1 Reply Latest reply on Jul 27, 2010 4:02 AM by antoine_h

    Building Webapps using Portal vs plain Web Server

    tciotprgs

      I’m just starting to evaluate the tradeoffs of building a Webapp using a  Portal like Gatein versus a plain Web Server (Servlet and/or JSP) and  I’m soliciting any feedback from the most obvious to the most technical.  The naïve question is “Why wouldn’t every webapp be built on top of a  portal?”. Obviously not everybody does this so I’m trying to understand  the pitfalls, limitations and performance impacts.

       

      With the  portal approach, I would decompose and build the app into several  portlets. On the plus side, elements of my app would now be reusable in  other portals and the app would be customizable by users. On the minus  side, the app elements are now constrained by the Portlet programming  model and I need to run my app in a portal server which may have greater  resource consumption (CPU/Memory…) than a regular Web Server.

       

      Any  shared experience or comments welcome.

       

      Thanks in advance.  Thierry.

        • 1. Re: Building Webapps using Portal vs plain Web Server
          antoine_h

          quite a huge architecture question, not easy to answer with a forum answer.

           

          mainly : go to the portal main project page and look the global features of a portal, and what it is used for. what it brings, and check if you need that. and then, think of what amount of work and learning it will requier.

           

          very mainly : a portal is for integration of several application (business applications) and contents, in a single point of access for the user.

          ie : a portal integrates several webapps (among other kind of "business applications", or gadget in a dashboard for knowning the meteo etc...)

           

          you may consider to use a portal as a base layer for building and providing your application, even if you have only one application (for the time being).

          this is worh when your application is quite large, with several "parts" in it. As an example, you can build the several parts in several portlet.
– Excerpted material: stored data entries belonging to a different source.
Relaxed structures from a DFT study of P on N's site in InAl7N8 (Cm)

They can include metastable forms and reference structures, such as a clean host or a free molecule. Learned potentials proposed many of the starting structures, and made any amorphous part.

A periodic cell (Al28In4N31P), relaxed in r2SCAN:
64
Lattice="-5.0701 6.3149 5.4776 5.0701 6.3149 -5.4776 -5.1002 6.3149 -5.4806" pbc="T T T"
Al -0.01 11.022 -8.157
N -0.724 9.451 -7.421
Al -2.612 9.435 -7.271
Al -2.516 12.628 -7.32
N -0.601 12.628 -7.303
Al -2.612 15.821 -7.271
N -3.004 6.313 -5.472
P 1.87 6.313 -5.455
In 0.029 9.418 -5.47
Al -5.104 9.498 -5.455
N -3.182 9.466 -5.464
N 2.131 9.542 -5.464
In -5.058 12.628 -5.492
N -2.956 12.629 -5.487
Al -0.038 12.629 -5.451
Al -5.104 15.757 -5.456
N -3.184 15.79 -5.464
Al -0.425 6.313 -5.439
Al -2.53 11.024 -4.584
Al -2.53 14.233 -4.583
Al -2.645 7.914 -4.492
N -5.752 10.955 -4.478
N -0.658 11.141 -4.498
N -5.752 14.3 -4.478
N -0.788 7.825 -4.422
N -5.666 8.05 -4.432
Al 2.644 8.106 -4.39
N -5.665 17.206 -4.432
N -3.181 11.004 -2.798
Al 0.002 11.042 -2.759
N -3.181 14.252 -2.797
N -3.194 4.718 -2.672
Al -0.029 4.745 -2.724
N 1.9 4.703 -2.657
Al -5.081 7.919 -2.679
N -3.195 7.909 -2.672
Al -0.03 7.882 -2.724
N 1.9 7.924 -2.657
Al -5.108 11.045 -2.735
Al -5.108 14.211 -2.735
Al -2.514 12.628 -2.092
N -0.704 6.313 -1.957
N -0.642 12.628 -2.033
N -5.794 9.491 -1.944
Al -7.661 12.628 -1.858
N -5.764 12.628 -1.864
Al -2.494 3.149 -1.824
N -0.582 3.144 -1.815
Al -2.596 6.314 -1.815
Al -2.495 9.477 -1.824
N -0.583 9.483 -1.815
N -3.159 6.313 0.025
N -2.941 9.399 0.014
In -5.043 9.524 0.006
In -0.093 12.628 -0.01
Al -2.524 4.781 0.95
Al -2.524 7.845 0.95
N -5.727 7.802 0.98
Al -7.714 11.027 0.985
Al -2.426 10.835 1.087
N -5.858 11.117 1.056
N -3.173 4.741 2.748
Al -5.068 7.899 2.719
N -3.173 7.886 2.748

A periodic cell (Al28In4N31P, charge +2), relaxed in r2SCAN:
64
Lattice="-5.0701 6.3149 5.4776 5.0701 6.3149 -5.4776 -5.1002 6.3149 -5.4806" pbc="T T T"
Al -0.024 11.04 -8.049
N -0.725 9.44 -7.421
Al -2.486 12.642 -7.274
N -0.589 12.654 -7.279
Al -2.62 15.814 -7.271
Al -2.605 9.404 -7.234
Al -0.87 6.424 -5.516
In 4.955 6.392 -5.537
N -3.23 9.466 -5.452
In 0.028 9.463 -5.469
N 2.132 9.481 -5.478
In -5.07 12.608 -5.51
N -2.968 12.635 -5.463
N -3.189 15.753 -5.471
Al -2.553 11.034 -4.573
Al -2.53 14.221 -4.557
N -5.781 10.95 -4.483
N -0.678 11.177 -4.497
N -5.749 14.282 -4.477
N -0.829 7.894 -4.432
N -5.736 8.041 -4.445
Al -2.68 7.992 -4.435
Al 2.553 8.051 -4.364
N -5.425 17.22 -4.448
N -3.214 10.98 -2.786
Al -0.042 11.048 -2.761
N -3.183 14.238 -2.759
N -3.187 4.716 -2.659
Al 0.169 4.823 -2.74
Al -5.107 7.932 -2.67
N -3.222 7.906 -2.655
Al -0.038 7.885 -2.746
Al -5.134 11.041 -2.748
Al -5.102 14.216 -2.742
N 2.057 4.694 -2.605
N 1.883 7.912 -2.63
N -0.694 6.301 -2.004
Al -7.695 12.604 -1.952
Al -2.636 12.587 -2.039
N -0.736 12.648 -2.012
N -0.56 3.219 -1.892
N -5.808 9.505 -1.924
N -5.797 12.644 -1.902
Al -2.476 3.153 -1.839
Al -2.581 6.311 -1.818
Al -2.497 9.468 -1.818
N -0.594 9.479 -1.84
Al -0.047 3.204 0.002
Al -5.098 6.345 0.039
N -3.157 6.292 0.019
N -2.847 9.38 0.031
Al -0.028 9.352 -0.045
In -4.97 9.551 -0.009
N -7.947 12.586 0.028
P -3.385 12.406 0.192
N -4.886 11.528 0.825
Al -2.544 4.747 0.935
Al -2.518 7.81 0.952
N -5.72 7.867 0.97
Al -8.363 10.99 0.98
Al -2.243 10.744 1.155
N -3.214 4.722 2.738
Al -5.096 7.925 2.712
N -3.201 7.874 2.753

A periodic cell (Al28In4N31P, charge +2, atomic moments summing to 1.2 μB), relaxed in r2SCAN:
64
Lattice="-5.0701 6.3149 5.4776 5.0701 6.3149 -5.4776 -5.1002 6.3149 -5.4806" pbc="T T T"
Al 0.001 11.033 -8.146
N -0.729 9.458 -7.433
Al -2.614 9.428 -7.26
Al -2.506 12.628 -7.291
N -0.594 12.628 -7.295
Al -2.614 15.828 -7.26
N -2.886 6.313 -5.476
P 1.829 6.313 -5.476
In 0.014 9.449 -5.484
Al -5.104 9.497 -5.468
N -3.182 9.462 -5.456
N 2.123 9.486 -5.467
In -5.071 12.627 -5.489
N -2.969 12.628 -5.474
Al -5.104 15.76 -5.468
N -3.182 15.794 -5.456
Al -0.041 12.628 -5.446
Al -2.537 11.027 -4.588
Al -2.536 14.229 -4.587
Al -2.624 7.95 -4.471
N -5.767 10.941 -4.487
N -0.665 11.147 -4.488
N -5.767 14.315 -4.487
N -0.736 7.826 -4.43
N -5.661 8.021 -4.441
N -5.66 17.236 -4.441
Al 2.678 8.149 -4.308
Al -5.11 11.029 -2.752
N -3.187 10.997 -2.795
Al -0.011 11.034 -2.756
Al -5.11 14.227 -2.751
N -3.188 14.259 -2.795
N -3.179 4.714 -2.672
Al -0.018 4.749 -2.709
Al -5.069 7.908 -2.669
N -3.179 7.912 -2.672
Al -0.018 7.878 -2.709
N 1.905 4.712 -2.639
N 1.904 7.915 -2.639
Al -2.531 12.628 -2.171
N -0.699 6.313 -1.961
N -5.799 9.483 -1.956
N -0.668 12.627 -1.998
Al -7.666 12.628 -1.915
N -5.752 12.628 -1.89
Al -2.483 3.143 -1.831
N -0.578 3.146 -1.816
Al -2.581 6.313 -1.815
Al -2.483 9.483 -1.831
N -0.578 9.48 -1.816
N -3.161 6.314 0.019
In -5.057 9.492 -0.006
N -2.947 9.455 0.011
Al -5.798 12.628 -0.002
Al -2.53 4.775 0.947
Al -2.53 7.851 0.947
N -5.735 7.794 0.99
Al -7.694 10.991 1.007
N -5.805 11.116 1.047
Al -2.391 10.793 1.169
N -3.182 4.739 2.742
Al -5.081 7.907 2.723
N -3.182 7.887 2.743
In -5.065 6.314 5.46

A periodic cell (Al28In4N31P, charge +4), relaxed in r2SCAN:
64
Lattice="-5.0701 6.3149 5.4776 5.0701 6.3149 -5.4776 -5.1002 6.3149 -5.4806" pbc="T T T"
Al -0.043 10.992 -8.159
N -0.74 9.419 -7.443
Al 2.583 9.39 -7.355
Al -2.622 9.448 -7.302
N -0.638 12.575 -7.302
Al -2.55 12.657 -7.307
Al -2.788 15.834 -7.02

          the portal will allow to have nice views with 2 or more parts in the same screen.

          be aware about that, that the part shall preferably be independant... or use some custom communication between them.
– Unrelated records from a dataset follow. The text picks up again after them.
Relaxed structures: R-3m RbSmSe2(10-11) on Pnma BaCO3(001)

4 cells of RbSmSe2(10-11) on 4 of BaCO3(001), with [01-1-1] along [1-10]; the film is strained by +2.2% and −4.9% in the plane and +0.9% along its normal. The learned potential PET-MAD placed the film on the substrate, for up to three pairs of terminations. DFT then relaxed up to 6 Å on each side of the interface, with the rest of the substrate held and the rest of the film rigid, and the same atoms of each slab alone.

The interface (40 Ba, 40 C, 120 O, 20 Rb, 40 Se and 20 Sm atoms), relaxed in r2SCAN+rVV10:
280
Lattice="5.3228 6.2714 0 -10.6455 12.5427 0 0 0 56" pbc="T T F"
O -1.334 7.044 7.479
O 3.989 7.044 7.479
O -6.656 13.315 7.479
O -1.334 13.315 7.479
Ba 1.331 1.686 7.578
Ba -3.992 7.957 7.578
Ba 1.331 7.957 7.578
Ba -3.992 14.228 7.578
O -2.456 3.624 8.345
O -0.21 3.614 8.35
O 2.867 3.624 8.345
O -7.778 9.895 8.345
O -5.533 9.886 8.35
O -2.456 9.895 8.345
O -0.21 9.886 8.35
O -5.533 16.157 8.35
C -1.331 6.865 8.741
C 3.991 6.865 8.741
C -6.654 13.137 8.741
C -1.331 13.137 8.741
C -1.334 3.666 8.968
C -6.656 9.937 8.968
C -1.334 9.937 8.968
C -6.656 16.209 8.968
O -0.215 0.532 9.4
O -5.538 6.804 9.4
O -2.444 6.813 9.406
O -0.215 6.804 9.4
O 2.879 6.813 9.406
O -7.767 13.084 9.406
O -5.538 13.075 9.4
O -2.444 13.084 9.406
O -1.334 3.779 10.264
O -6.657 10.05 10.264
O -1.334 10.05 10.264
O -6.657 16.322 10.264
Ba -3.993 4.746 10.379
Ba 1.329 4.746 10.379
Ba -9.316 11.017 10.379
Ba -3.993 11.017 10.379
Ba -1.33 7.824 11.846
Ba 3.993 7.824 11.846
Ba -6.653 14.096 11.846
Ba -1.33 14.096 11.846
O 1.33 2.549 12
O -3.993 8.821 12
O 1.33 8.821 12
O -3.993 15.092 12
O -2.871 5.743 12.745
O 0.21 5.743 12.745
O 2.452 5.743 12.745
O -8.194 12.015 12.745
O -5.113 12.015 12.745
O -2.871 12.015 12.745
O 0.21 12.015 12.745
O -5.113 18.286 12.745
C 1.331 2.607 13.287
C -3.992 8.878 13.287
C 1.331 8.878 13.287
C -3.992 15.149 13.287
C -3.992 5.742 13.394
C 1.331 5.742 13.394
C -9.315 12.014 13.394
C -3.992 12.014 13.394
O 0.21 2.607 13.936
O -5.113 8.879 13.936
O -2.871 8.879 13.936
O 0.21 8.879 13.936
O 2.452 8.879 13.936
O -8.194 15.15 13.936
O -5.113 15.15 13.936
O -2.871 15.15 13.936
O -3.992 5.693 14.687
O 1.331 5.693 14.687
O -9.315 11.965 14.687
O -3.992 11.965 14.687
Ba -1.331 4.678 14.822
Ba -6.653 10.949 14.822
Ba -1.331 10.949 14.822
Ba -6.653 17.221 14.822
Ba 1.331 1.593 16.318
Ba -3.992 7.865 16.318
Ba 1.331 7.865 16.318
Ba -3.992 14.136 16.318
O -1.331 6.849 16.453
O 3.992 6.849 16.453
O -6.653 13.121 16.453
O -1.331 13.121 16.453
O -2.452 3.664 17.205
O -0.21 3.664 17.205
O 2.871 3.664 17.205
O -7.774 9.935 17.205
O -5.532 9.935 17.205
O -2.452 9.935 17.205
O -0.21 9.935 17.205
O -5.532 16.207 17.205
C -1.331 6.8 17.747
C 3.992 6.8 17.747
C -6.653 13.072 17.747
C -1.331 13.072 17.747
C -1.331 3.665 17.853
C -6.653 9.936 17.853
C -1.331 9.936 17.853
C -6.653 16.207 17.853
O -0.21 0.528 18.395
O -5.532 6.8 18.395
O -2.452 6.8 18.395
O -0.21 6.8 18.395
O 2.871 6.8 18.395
O -7.774 13.071 18.395
O -5.532 13.071 18.395
O -2.452 13.071 18.395
O -1.331 3.714 19.146
O -6.653 9.985 19.146
O -1.331 9.985 19.146
O -6.653 16.256 19.146
Ba -3.992 4.729 19.282
Ba 1.331 4.729 19.282
Ba -9.315 11.001 19.282
Ba -3.992 11 19.282
Ba -1.331 7.814 20.777
Ba 3.992 7.814 20.777
Ba -6.653 14.085 20.777
Ba -1.331 14.085 20.777
O 1.331 2.558 20.913
O -3.992 8.829 20.913
O 1.331 8.829 20.913
O -3.992 15.1 20.913
O -2.871 5.743 21.664
O 0.21 5.743 21.664
O 2.452 5.743 21.664
O -8.194 12.015 21.664
O -5.113 12.015 21.664
O -2.871 12.015 21.664
O 0.21 12.015 21.664
O -5.113 18.286 21.664
C 1.331 2.607 22.206
C -3.992 8.878 22.206
C 1.331 8.878 22.206
C -3.992 15.149 22.206
C -3.992 5.742 22.312
C 1.331 5.742 22.312
C -9.315 12.014 22.312
C -3.992 12.014 22.312
O 0.21 2.607 22.854
O -5.113 8.879 22.854
O -2.871 8.879 22.854
O 0.21 8.879 22.854
O 2.452 8.879 22.854
O -8.194 15.15 22.854
O -5.113 15.15 22.854
O -2.871 15.15 22.854
O -3.991 5.691 23.599
O 1.334 5.705 23.6
O -3.995 11.948 23.6
O -9.316 11.961 23.601
Ba -1.335 4.722 23.737
Ba 3.98 4.697 23.718
Ba -6.642 10.929 23.762
Ba -1.315 10.95 23.787
Ba 1.319 1.577 25.225
Ba -3.975 7.911 25.228
Ba 1.334 7.933 25.249
O -1.349 13.233 25.246
Ba -3.985 14.114 25.204
O -1.321 6.975 25.273
O -6.663 13.113 25.39
O 4.01 6.82 25.481
O -0.261 3.623 26.123
O 2.846 3.683 26.081
O -2.495 3.779 26.129
O -5.561 16.198 26.056
O -7.678 9.889 26.215
O -2.382 9.949 26.248
O -5.452 10.018 26.237
O -0.147 9.993 26.265
C -1.341 13.082 26.54
C -1.314 6.829 26.567
C -6.665 13.036 26.68
C -6.677 16.191 26.721
C -1.383 3.717 26.769
C 4.013 6.779 26.77
C -6.57 10.03 26.887
C -1.264 10.01 26.915
O -0.181 6.731 27.167
O -5.543 6.778 27.154
O -2.424 6.803 27.203
O -2.463 12.984 27.16
O -7.799 12.985 27.303
O -5.551 13.046 27.323
O -0.184 0.461 27.408
O 2.896 6.822 27.415
O -1.368 3.798 28.05
Ba 1.262 4.811 28.047
O -6.66 16.203 27.997
Ba -3.985 17.119 28.015
O -6.598 10.242 28.148
Ba -3.865 11.059 28.139
Ba -3.998 5.039 28.239
O -1.279 10.155 28.186
Rb -1.256 1.747 29.679
Rb -6.739 13.956 29.683
Se -5.056 7.338 30.777
Se -1.112 5.627 30.94
Se -3.875 15.231 30.874
Se 2.844 4.308 30.989
Sm -2.589 7.834 32.015
Sm -6.588 9.387 31.975
Sm 1.27 6.289 32.249
Sm -5.286 17.287 32.244
Se -3.916 10.349 32.825
Se -7.872 11.952 32.828
Se 0.094 8.8 32.912
Se 4.073 7.24 32.984
Rb -0.878 11.815 33.439
Rb 1.786 2.403 33.643
Rb -4.805 13.354 33.606
Rb -2.235 3.969 33.65
Se -7.044 8.53 34.646
Se -3.064 6.969 34.681
Se 0.911 5.366 34.824
Se -5.711 16.333 34.793
Sm -0.406 7.861 35.643
Sm -4.366 9.407 35.581
Sm -8.329 10.981 35.629
Sm 3.607 6.285 35.683
Se 2.248 8.65 36.606
Se -1.744 10.218 36.606
Se -5.736 11.786 36.606
Se -9.728 13.354 36.606
Rb 0.042 3.791 37.471
Rb -3.95 5.359 37.471
Rb -2.619 13.198 37.471
Rb -6.612 14.766 37.471
Se 3.156 5.203 38.337
Se -0.836 6.771 38.337
Se -4.828 8.339 38.337
Se -3.497 16.178 38.337
Sm 1.822 7.573 39.323
Sm -2.17 9.141 39.323
Sm -6.162 10.709 39.323
Sm -10.154 12.276 39.323
Se -0.84 2.101 40.31
Se 0.491 9.941 40.31
Se -3.501 11.509 40.31
Se -7.493 13.076 40.31
Rb 2.277 3.513 41.176
Rb -1.715 5.081 41.176
Rb -0.385 12.92 41.176
Rb -4.377 14.488 41.176
Se 1.399 6.494 42.041
Se -2.593 8.061 42.041
Se -6.585 9.629 42.041
Se -5.254 17.468 42.041
Sm 4.057 7.295 43.027
Sm 0.065 8.863 43.027
Sm -3.927 10.431 43.027
Sm -7.919 11.999 43.027
Se 1.396 1.872 43.879
Se -2.612 3.438 43.875
Se -1.266 11.279 43.879
Se -5.273 12.845 43.875
Rb -3.522 6.467 44.931
Rb -6.184 15.874 44.931
Rb 0.578 4.907 44.971
Rb -2.083 14.314 44.971
Se 3.642 6.368 45.691
Se -0.427 7.911 45.735
Se -4.342 9.504 45.691
Se -8.411 11.047 45.735
Sm 2.323 8.801 46.45
Sm -1.667 10.45 46.48
Sm -5.661 11.936 46.45
Sm -9.651 13.585 46.48
Se -0.532 3.08 47.627
Se 0.845 10.857 47.644
Se -3.194 12.487 47.627
Se -7.139 13.993 47.644
Rb -1.64 6.032 48.629
Rb -4.301 15.439 48.629

The strained slab of R-3m RbSmSe2(10-11) alone (20 Rb, 40 Se and 20 Sm atoms), relaxed in r2SCAN+rVV10:
80
Lattice="5.3228 6.2714 0 -10.6455 12.5427 0 0 0 32" pbc="T T F"
Rb 1.316 10.567 6.613
Rb -6.667 13.705 6.61
Se 2.879 4.106 7.584
Se -1.159 5.721 7.574
Se -5.105 7.242 7.585
Se -3.821 15.127 7.575
Sm 1.364 6.186 8.772
Sm -2.621 7.834 8.792
Sm -6.62 9.322 8.772
Sm -5.282 17.242 8.792
Se 0.148 8.766 9.517
Se -7.836 11.902 9.517
Se 4.053 7.168 9.579
Se -3.931 10.303 9.579
Rb 1.764 2.337 10.284
Rb -2.118 3.91 10.344
Rb -0.902 11.744 10.283
Rb -4.78 13.317 10.343
Se 0.932 5.326 11.405
Se -3.039 6.894 11.402
Se -7.053 8.462 11.405
Se -5.701 16.301 11.402
Sm 3.62 6.212 12.298
Sm -0.362 7.796 12.299
Sm -4.364 9.348 12.298
Sm -8.347 10.932 12.299
Se 2.259 8.587 13.271
Se -1.733 10.155 13.271
Se -5.725 11.723 13.271
Se -9.717 13.29 13.271
Rb 0.052 3.727 14.136
Rb -3.94 5.295 14.136
Rb -2.609 13.134 14.136
Rb -6.601 14.702 14.136
Se 3.167 5.14 15.002
Se -0.825 6.708 15.002
Se -4.817 8.275 15.002
Se -3.486 16.115 15.002
Sm 1.833 7.509 15.988
Sm -2.159 9.077 15.988
Sm -6.151 10.645 15.988
Sm -10.143 12.213 15.988
Se -0.829 2.038 16.975
Se 0.502 9.877 16.975
Se -3.49 11.445 16.975
Se -7.482 13.013 16.975
Rb 2.287 3.45 17.841
Rb -1.705 5.018 17.841
Rb -0.374 12.857 17.841
Rb -4.366 14.425 17.841
Se 1.41 6.43 18.706
Se -2.582 7.998 18.706
Se -6.575 9.566 18.706
Se -5.244 17.405 18.706
Sm 4.067 7.232 19.692
Sm 0.075 8.799 19.692
Sm -3.917 10.367 19.692
Sm -7.909 11.935 19.692
Se 1.406 1.809 20.544
Se -2.601 3.375 20.54
Se -1.255 11.216 20.544
Se -5.262 12.782 20.54
Rb 0.589 4.844 21.636
Rb -3.512 6.403 21.596
Rb -2.072 14.251 21.636
Rb -6.173 15.81 21.596
Se 3.653 6.305 22.356
Se -0.416 7.847 22.4
Se -4.332 9.44 22.356
Se -8.4 10.983 22.4
Sm 2.334 8.737 23.115
Sm -1.656 10.386 23.144
Sm -5.651 11.873 23.115
Sm -9.64 13.522 23.144
Se -0.522 3.017 24.292
Se 0.856 10.794 24.309
Se -3.183 12.424 24.292
Se -7.128 13.929 24.309
Rb -1.629 5.968 25.294
Rb -4.291 15.375 25.294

          this is a question of architecture and organisation (UI, way of use of the application) of your application.

           

          yes, programming in a portal is more work (and learning) than a simple servlet/jsp.

           

          one main question : do you need only a servlet with some jsp, running on tomcat ? or do you need a application server such as jboss AS ?

          you can run the portal container on Tomcat only... but I would say the question is more simple if you can answer :

          - simple serlvet on tomcat ... or portal + several webapps/portlets running on jboss, with ejb3, datasources management, etc... ?

           

          for the power consumption, the way to see it :

          - you need the features of the portal, the JBoss AS etc... and then the "greater" power consumption is not a issue by itself (most of the case).

          - you don't need those features,... then the simplest and lightest is the best : only some servlet on tomcat.

           

          well, globally, this will depends of the application you need to make : large ? small ? small with a lot of requests ? with a lot of things provided by a portal, such as user management, portlets of forum, wiki quite easy to integrate to your application, etc ?

          check against that what the portal is providing for these application requierments.

           

          and the time you can spend to do it : to build it inside a portal and learn the portal things.


          Antoine
          JBoss Portal and GateIn (JSR-286), JSF, Richfaces, J2EE, Drools, BRMS.